Based to a large degree on the precedent set by CCAMLR in 1991, the streamer line has become the primary, and most commonly prescribed, seabird mitigation device in world longline fisheries. This paper reviews CCAMLR streamer line requirements (Conservation Measure 25-02 (2002), formerly Conservation Measure 29/XIX) in light of a review of existing literature and available data on the effectiveness of single and paired (or multiple) streamer lines.

Research to determine the optimal streamer line design and configuration is lacking and is identified as a high priority.
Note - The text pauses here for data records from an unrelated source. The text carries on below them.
the gas-phase dissociative electron attachment e⁻ + GeH2Ph → GeH2 + Ph⁻ | PBE0-D3(BJ)//ωB97X-D3(BJ) (remark: not checked against measurements) | 0 K thermochemical limit for the reaction 1.78 eV
Re(0001) with 1.0 Br per nm² on its terrace, etch step *ReBr2 + *Br → ReBr3(g) (the Re is an adatom, and takes Br from the terrace), 1.05 nm² cell | RPBE//r²SCAN+rVV10 (remark: not checked against measurements; the initial surface has a lower form) | ΔEr for forming the adsorbed products, before they desorb 0.82 eV | reaction energy with the product kept adsorbed in its lowest-energy geometry found 0.77 eV
AlN, O_N center, charge +1, defect conc. 1E20 cm-3, w/o free-carrier scattering | HSE06 (partly with r²SCAN force constants) + T-matrix and Boltzmann transport (remark: the same calculation in r2SCAN missed its lab check on dopants that give free carriers) | mean phonon-defect scattering rate at 2 THz (mass perturbation only) 0.00062 ns⁻¹ | mean phonon-defect scattering rate at 3 THz (mass perturbation only) 0.0031 ns⁻¹ | mean phonon-defect scattering rate at 4 THz (mass perturbation only) 0.010 ns⁻¹ | mean phonon-defect scattering rate at 6 THz (mass perturbation only) 0.059 ns⁻¹ | mean phonon-defect scattering rate at 8 THz (mass perturbation only) 0.27 ns⁻¹ | mean phonon-defect scattering rate at 12 THz (mass perturbation only) 0.16 ns⁻¹
β-Ga2O3 [C2/m], N on O's site next to interstitial Ga, charge +2, at a 3-fold site of O and a 4-fold site of Ga, C1 but nearly Cs symmetry | PBEsol at r²SCAN's lattice | average N–Ga bond length over 2 bonds to the defect N 1.832 Å
cyclic surface species [CH(SiI2)CHCHCHCH] on the Si termination of NiSi2(111) | optB88-vdW//rev-vdW-DF2 (remark: the same calculation in rev-vdW-DF2 missed its lab check) | formation energy (gas-phase reference states: HI, SiH4, CH4, H2) 2.37 eV
4H-SiC (P63mc) with B on 2.78% of the C sites (1.3×10²¹ cm⁻³), periodic array of neutral dopants, site beside 4 Si (quasi-cubic), at the undoped r2SCAN lattice, site symmetry 3m, no spin-orbit coupling | TASK on r²SCAN geometries (remark: not checked against measurements; another form is close in energy, and other methods may prefer it; its carriers are neither clearly free nor bound) | total moment μ_tot per dopant 0.65 μB | local magnetization on B 0.12 μB | magnetic moment on the nearest neighbors of B 0.07 μB
Ta at the Σ5 (310)[001] symmetric tilt grain boundary in bcc Mo, Mo-site substitution, solute areal density 6.37 nm⁻² | r2SCAN meta-GGA (remark: the solute's site lies off the boundary plane) | d_min(Ta-Mo) 2.72 Å | shortest Ta-Ta contact 3.15 Å | Bader partial charge on the Ta solute 0.60 e | expansion normal to the boundary relative to the clean boundary 0.11 Å
SrZrO3 (perovskite), P21/m phase, (001) film, biaxial strain of -1%, a ≤ b in pseudocubic notation | r²SCAN+rVV10 (remark: not checked against measurements) | lattice parameter a 4.059 Å | unit-cell edge length b 4.059 Å | unit cell parameter c 4.132 Å | V_cell/Z 68.08 Å³ | mean metal–anion–metal bridging angle between octahedra 155.2 deg | largest departure of a unit-cell angle from 90° 0.4 deg
amorphous oxide with a metal composition of In:Ga:Zn = 2:3:1, In atom (neighbours O at 2.11, 2.11, 2.14, 2.17 and 2.19 Å; nearest metal Zn at 2.88 Å; 4.65 Å from the defect) at an O vacancy (charge +1; the missing O was bonded to 2 In and 1 Ga; nearest metals In at 2.3 Å, In at 2.4 Å, Ga at 2.9 Å, In at 3.0 Å and Zn at 3.4 Å) | LAK on r²SCAN geometries (remark: not checked against measurements; a learned potential made the glass; it may ionize in a larger cell; the isotropic part lacks core polarization; this form is never the stable one in HSE06) | ¹¹⁵In isotropic hyperfine coupling constant 209 MHz | ¹¹⁵In HFCC (smallest-magnitude principal component) 208 MHz | principal ¹¹⁵In hyperfine coupling constant of intermediate magnitude 209 MHz | ¹¹⁵In HFCC (largest-magnitude principal component) 210 MHz
gas-phase ion-pair formation e⁻ + SiH3(iBu) → SiH3⁻ + iBu⁺ (rearranged) + e⁻ | B2GP-PLYP-D3(BJ)//ωB97X-D3(BJ) (remark: not checked against measurements) | 0 K thermochemical limit for the reaction 8.76 eV
P21/c HfO2 with 6.25% of the cations replaced by Gd and 6.25% by Nb, zero stress, one Hf28Gd2Nb2O64 special quasirandom structure (SQS) | DFT-LDA | average clamped static dielectric constant 18.5 | smallest principal value of εr^S (static) 14.8 | intermediate principal clamped static permittivity ε^S 19.3 | highest principal static relative permittivity at constant strain 21.3
clean W(110) surface, reaction MoO2(acac)2 → MoO(acac)2* + O* (MoO2(acac)2 = bis(acetylacetonato)dioxomolybdenum), slab cell with a surface area of 1.48 nm² | rev-vdW-DF2//r²SCAN+rVV10 (remark: r2SCAN+rVV10 missed its lab check on barriers; a higher saddle may lie on the way; other bonds change too; the adsorbed molecule has a nearly broken bond; the saddle may be that of another motion) | energy barrier with respect to the adsorbed state -0.18 eV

Future streamer line research should compare the attack or dive rate of multiple southern hemisphere seabird species or foraging guilds as a function of distance astern in response to single and multiple streamer lines deployed according to specific performance and material standards. Improvements to streamer line requirements set out in Conservation Measure 25-02 are discussed and proposed relative to recent Alaskan requirements. Proposed changes include: requiring that the streamer line be deployed over the hookline within 100 m of the stern; increasing the height of the streamer line attachment point to the vessel and/or specifying the aerial extent of the streamer line; requiring that individual branched streamers extend to the water in the absence of wind and swell and be attached throughout the aerial extent of a streamer line; including ultraviolet-protected plastic tubing as a permitted streamer material; relaxing the number and placement of swivels in favour of a performance standard; requiring that streamer line attachment points to the vessels and the towed object be deployed windward of the hookline; and recommending that fishers deploy a minimum of two streamer lines on a voluntary basis according to performance and material standards. Based on the recommendations of this review and the discussions of the ad hoc Working Group on Incidental Mortality Arising from Fishing (WG-IMAF), the CCAMLR streamer line requirements were changed by the Commission in 2003.